**Problem details**
Please take the lines from the one holding "orthorhombic LuScMn2Ru2Ge4 &" through the one holding "AgAu & P4/nmm" in the data below and copy them exactly.

——————

Crystal & Symmetry & Case & Functional & Remark & Result & measured \\
\hline
orthorhombic InGa2AsPSb & Pmn2_1, No. 31 & superlattice, 2/2 stacking & DFT (PBEsol) & - & atomic volume 25.3 Å^3/atom & - \\
hexagonal Co10CuPd & P-6m2, No. 187 & superlattice, 2/2 stacking & DFT (PBEsol) & - & density ρ 9.684 g/cm³; mean nearest-neighbor separation 2.425 Å; unit cell dimension a 2.497 Å; unit-cell parameter c 48.23 Å; average nearest-neighbor distance around Cu (CN = 12) 2.510 Å; average nearest-neighbor distance around Pd (CN = 12) 2.566 Å & - \\
Ce2Au2SiGe & P3m1 & 1 + 1 superlattice & TM & doubtful: it includes the strain energy of another functional's geometry & enthalpy of formation -0.74 eV per atom & - \\
TiW & Pm-3m & - & TM & - & enthalpy of formation 0.11 eV per atom & - \\
tetragonal Ba2ZrNbO6 & P4/mmm, No. 123 & superlattice, 1/1 stacking & SCAN+rVV10 & - & mean density of states in a window of roughly ±0.4 eV centred on EF 0.243 states/eV per atom & - \\
tetragonal FeNiZn4Ag2 & P4/mmm, No. 123 & - & SOGGA & - & net spin moment 0.27 Bohr magnetons per atom & - \\
Cd2ScN & R-3m & - & PET-MAD-S 1.6 (machine-learned potential) & - & c44 41.62 GPa; frequency of the highest optical mode at Γ in the computed cell 353.7 1/cm; Hill-averaged Poisson ratio 0.322; speed of sound (longitudinal, polycrystalline) 4.430 km s⁻¹; isotropic aggregate VS 2.271 km s⁻¹; ΘD (elastic) 288.0 K & - \\
orthorhombic LuScMn2Ru2Ge4 & C222, No. 21 & - & r2SCAN meta-GGA & - & mean density of states in a window of roughly ±0.4 eV centred on EF 0.398 states/eV per atom; spin polarization ratio near the Fermi energy 6.27 %; maximum local spin moment 3.314 μ_B & - \\
SiP & - & sheet, two layers, parallel, P over Si & r2SCAN meta-GGA & - & valence band maximum below the vacuum level 5.76 eV & - \\
hexagonal NaBC & P6_3/mmc, No. 194 & - & r2SCAN meta-GGA & - & enthalpy of formation -0.17 eV per atom & - \\
AgAu & P4/nmm & 4 + 4 superlattice & DFT-LDA & - & mean density of states in a window of roughly ±0.4 eV centred on EF 0.264 states/eV per atom & - \\
orthorhombic Co6Al5Ge & Cmmm, No. 65 & - & v2-sregTM & - & net spin moment 0.16 Bohr magnetons per atom & - \\
LaCuAuGe2 & I-4m2 & - & WC & doubtful: it includes the strain energy of another functional's geometry & enthalpy of formation -0.62 eV per atom & - \\
NbVC2 & Pmmn & 2 + 2 superlattice & DFT (PBEsol) & - & bulk modulus 317 GPa & - \\
hexagonal LaCo & P6_3/mmc, No. 194 & - & HSE06 hybrid DFT & doubtful: it includes the strain energy of another functional's geometry & enthalpy of formation -0.10 eV per atom & - \\
tetragonal CrRu3Zn2 & P4/mmm, No. 123 & - & DFT (PBEsol) & - & spin polarization ratio near the Fermi energy 16.04 % & - \\
trigonal Ir2Pb3 & P-3m1, No. 164 & - & HSE06 hybrid DFT & doubtful: it relaxed to a cell whose proportions differ from the given one's by over 8% & enthalpy of formation 0.24 eV per atom & - \\
rhombohedral Ir3Rh3Sn2 & R-3m, No. 166 & superlattice, 2/2 stacking & DFT (PBEsol) & - & enthalpy of formation -0.10 eV per atom & - \\
orthorhombic HfZrIr3Ni3 & Pmmm, No. 47 & superlattice, 2/2 stacking & DFT (PBEsol) & - & atomic volume 14.0 Å^3/atom & - \\
orthorhombic Al2SeS & Cmme, No. 67 & superlattice, 2/2 stacking & DFT (PBEsol) & - & calculated energy gap 0.27 eV & - \\
cubic Co2GaGe & Fm-3m, No. 225 & - & r2SCAN meta-GGA & doubtful: it includes the strain energy of another functional's geometry & enthalpy of formation -0.10 eV per atom & - \\
tetragonal Ir2CoNi & I-4m2, No. 119 & - & r2SCAN meta-GGA & - & enthalpy of formation 0.08 eV per atom & - \\
tetragonal MnCo2Sn & P4/mmm, No. 123 & - & BLYP & - & net spin moment 1.25 Bohr magnetons per atom & MnCo2Sn (L21): saturation moment per atom = 1.27 μB (spontaneous magnetisation at 4.2 or 5 K) \\
triclinic Ag2Au2SnGeO4 & P-1, No. 2 & superlattice, 2/2 stacking & r2SCAN meta-GGA & - & atomic volume 16.6 Å^3/atom & - \\
cubic Sc3ZnN & Pm-3m, No. 221 & - & r2SCAN meta-GGA & - & enthalpy of formation -1.12 eV per atom & - \\
tetragonal BaSr2Mg & P4mm, No. 99 & - & MACE-MPA-0 (machine-learned potential) & - & c44 12.52 GPa; frequency of the highest optical mode at Γ in the computed cell 150.8 1/cm; Hill-averaged Poisson ratio 0.232; speed of sound (longitudinal, polycrystalline) 3.051 km s⁻¹; isotropic aggregate VS 1.802 km s⁻¹; ΘD (elastic) 163.7 K & - \\
Mn2SSe2 & - & two-dimensional structure, bilayer, parallel stacking, Se over Se & r2SCAN+rVV10 & - & unit cell dimension a 3.561 Å; mean nearest-neighbor separation 2.504 Å; out-of-plane distance between the outermost atoms 15.40 Å; centre-to-centre interlayer spacing 9.496 Å & - \\
rhombohedral SrZrN2 & R-3m, No. 166 & - & r2SCAN meta-GGA & - & average electron effective mass 0.27 m_0 & - \\
tetragonal CsNaZn2AsP & P4mm, No. 99 & superlattice, 1/1 stacking & HSE06 hybrid DFT & - & atomic volume 25.7 Å^3/atom & - \\
HfCo4Zn & F-43m & - & DFT (PBEsol) & doubtful & net spin moment 0.46 Bohr magnetons per atom & - \\
M'-YTaO4 & - & - & CAM-B3LYP & - & calculated energy gap 8.95 eV & band gap = 5.1 eV (powder, absorption edge and luminescence excitation) \\
VFe & Pm-3m & - & TM & - & mean density of states in a window of roughly ±0.4 eV centred on EF 1.154 states/eV per atom; spin polarization ratio near the Fermi energy 53.98 %; maximum local spin moment 1.081 μ_B & ordered moment = 0.91 μB (for Fe, ordered alloy, average Fe moment) \\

——————

**Output of the task**
orthorhombic LuScMn2Ru2Ge4 & C222, No. 21 & - & r2SCAN meta-GGA & - & mean density of states in a window of roughly ±0.4 eV centred on EF 0.398 states/eV per atom; spin polarization ratio near the Fermi energy 6.27 %; maximum local spin moment 3.314 μ_B & - \\
SiP & - & sheet, two layers, parallel, P over Si & r2SCAN meta-GGA & - & valence band maximum below the vacuum level 5.76 eV & - \\
hexagonal NaBC & P6_3/mmc, No. 194 & - & r2SCAN meta-GGA & - & enthalpy of formation -0.17 eV per atom & - \\
AgAu & P4/nmm & 4 + 4 superlattice & DFT-LDA & - & mean density of states in a window of roughly ±0.4 eV centred on EF 0.264 states/eV per atom & - \\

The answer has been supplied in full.